An interesting feature observed inside the magnetosheath and ahead of the receding bow shock is the magnetic enhancement observed by all THEMIS and Cluster spacecraft in Figure 2. This structure is marked with purple boxes in the magnetic field time series data. The sequence of observations in the time series data begins with TH-D at 03:51:26 UT. The CL2 spacecraft observes the enhancement 4 s after TH-D, and TH-A and TH-E observe the onset of the enhancement within 9 and 12 s, respectively, after TH-D. The initial magnetic jump ratio (enhancement from the ambient magnetosheath field) is $\sim 1.3$ in all spacecraft that observe the enhancement. The magnetic field continues to grow, and the ratio increases to 1.4 and 1.5 at TH-E and TH-A, respectively, and $\sim 1.6$ at CL4. The MMS spacecraft does not show any increase in $|\mathbf{B}|$ other than the jump associated with the bow shock crossing.

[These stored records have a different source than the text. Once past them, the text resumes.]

DFT (r2SCAN) run on Au3Ag5 (space group I-4m2), (100) surface, 8.1 Å film finished: WF = 4.4 eV
DFT-PBEsol run on hexagonal V₅BGe₃ (space group P6₃/mcm), Al_B center, 1-in-4 replacement finished: energy of substitution = 2.3 eV
DFT-PBEsol run on tetragonal RuRhCo (space group I4mm) (remark: without LO-TO splitting) finished: maximum zone-center phonon frequency (no LO-TO splitting) = 263 cm⁻¹
DFT (r2SCAN) run on (10-10) hexagonal Zr₃PtNi₂Zn₃ surface (space group P-62m), 6.0 Å thin film finished: mean NN distance = 2.524 Å, slab thickness d between the centres of the outermost atoms = 4.522 Å, minimum interatomic distance = 2.440 Å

Simulation summary

orthorhombic Zr3GeP in Cmcm by PET-OMAD-S (machine-learned potential) => E_f -1.05 eV/atom
trigonal MgCeRu2P2 in P-3m1 by PET-OMat-S (machine-learned potential) => E_f -0.76 eV/atom
Rh2Pt3 in R-3m by vdW-DF (remark: doubtful: it includes the strain energy of another functional's geometry) => E_f 0.04 eV/atom
Ca2Zr2S3O3 in Fmm2 by r²SCAN => E_f -2.76 eV/atom
orthorhombic ordered GaTe0.5Se0.5 in Ima2 by TM (remark: doubtful: it includes the strain energy of another functional's geometry) => E_f -0.32 eV/atom
MgHf5 in P-62m by r²SCAN => E_f 0.07 eV/atom
SiSe3 in P21/m by r²SCAN+rVV10 => E_f -0.13 eV/atom
MgCdHg2S4 in P4mm by PET-MAD-S 1.6 (machine-learned potential) => E_f -0.63 eV/atom
monoclinic ordered In0.8Ga0.2P0.4Sb0.6 in C2 by PET-OMat-S (machine-learned potential) => E_f 0.09 eV/atom
Ni2Ir4GaAl in P4/mmm by r²SCAN-L (remark: doubtful) => E_f -0.31 eV/atom
La2NiFeSi4 in Amm2 by GGA-PBEsol => E_f -0.76 eV/atom
tetragonal TaW5Mo4 in P4/mmm by PET-OMAD-S (machine-learned potential) => E_f -0.03 eV/atom
monoclinic CuP2CrSe6 in C2 by r²SCAN+rVV10 => E_f -0.34 eV/atom
Zn2Hg2SSe3 in R3m by HSE (remark: doubtful: it includes the strain energy of another functional's geometry) => E_f -0.55 eV/atom
monoclinic WInOI4 in C2/m by rev-vdW-DF2 => E_f -0.90 eV/atom
orthorhombic MoTiSe4 in Cmmm by r²SCAN+rVV10 (remark: doubtful: it includes the strain energy of another functional's geometry) => E_f -0.70 eV/atom
monoclinic HfWSe4 in P2/m by HSE (remark: doubtful: it includes the strain energy of another functional's geometry) => E_f -0.80 eV/atom
Pb2SnBeTe4 in C2/m by GGA-PBEsol => E_f -0.18 eV/atom
Hf2SiGe3 in C2 by AM05 (remark: doubtful: it includes the strain energy of another functional's geometry) => E_f -0.56 eV/atom
monoclinic MgBi2O4 in C2/m by PBEsol+D3(BJ) (remark: doubtful: it includes the strain energy of another functional's geometry) => E_f -1.65 eV/atom
tetragonal Pd4Cu3Sn in I4/mmm by GGA-PBEsol => E_f -0.30 eV/atom
trigonal TaMo2S5Te in P3m1 by HSE06+D3(BJ) (remark: doubtful: it includes the strain energy of another functional's geometry) => E_f -0.95 eV/atom
trigonal SrPbMgH6 in P3m1 by WC => E_f -0.20 eV/atom
tetragonal Ga4P3Bi in I-42m by PET-OMAD-S (machine-learned potential) => E_f -0.23 eV/atom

Figure 3 shows the plasma and field measurements by TH-E around the magnetic peak identified by vertical dashed lines. The magnetic field components in panel (b) indicate that the field increases along the background magnetic field, while the normal vector to the shock front is mostly along the Sun–Earth line. The ion energy flux spectrogram within the magnetic enhancement in panel (c) shows higher ion energy fluxes across all energies. The flow velocity downstream of the shock is also more anti-sunward. Plasma densities in panel (e) during the magnetic enhancement also increase (both electrons and ions) by roughly similar ratios as those observed for the magnetic field enhancements. Such a correlation in density and magnetic field variations is indicative of the compressional nature of the structure. Using the mixed coplanarity method, we obtain the shock normal vector $n=[-0.90,0.09,0.43]$ at TH-E and $n=[-0.86,-0.27,0.43]$ at TH-D. The shock normal is almost exactly perpendicular to the upstream magnetic field at TH-D, while it becomes less oblique at TH-E. The propagation direction, flow velocity pattern, and compressional feature indicate that the magnetic enhancement is consistent with an FMSW propagating in the magnetosheath.

Figure 3

Figure 3. Magnetic field and plasma measurements around the magnetic enhancement structure measured by the TH-E spacecraft. (a,b) Magnetic field magnitude and components, (c) ion energy flux spectrogram, and (d,e) plasma velocity and density, respectively. The fast magnetosonic shock wave (FMSW) and signatures of acceleration and compression by the shock are annotated in the figure.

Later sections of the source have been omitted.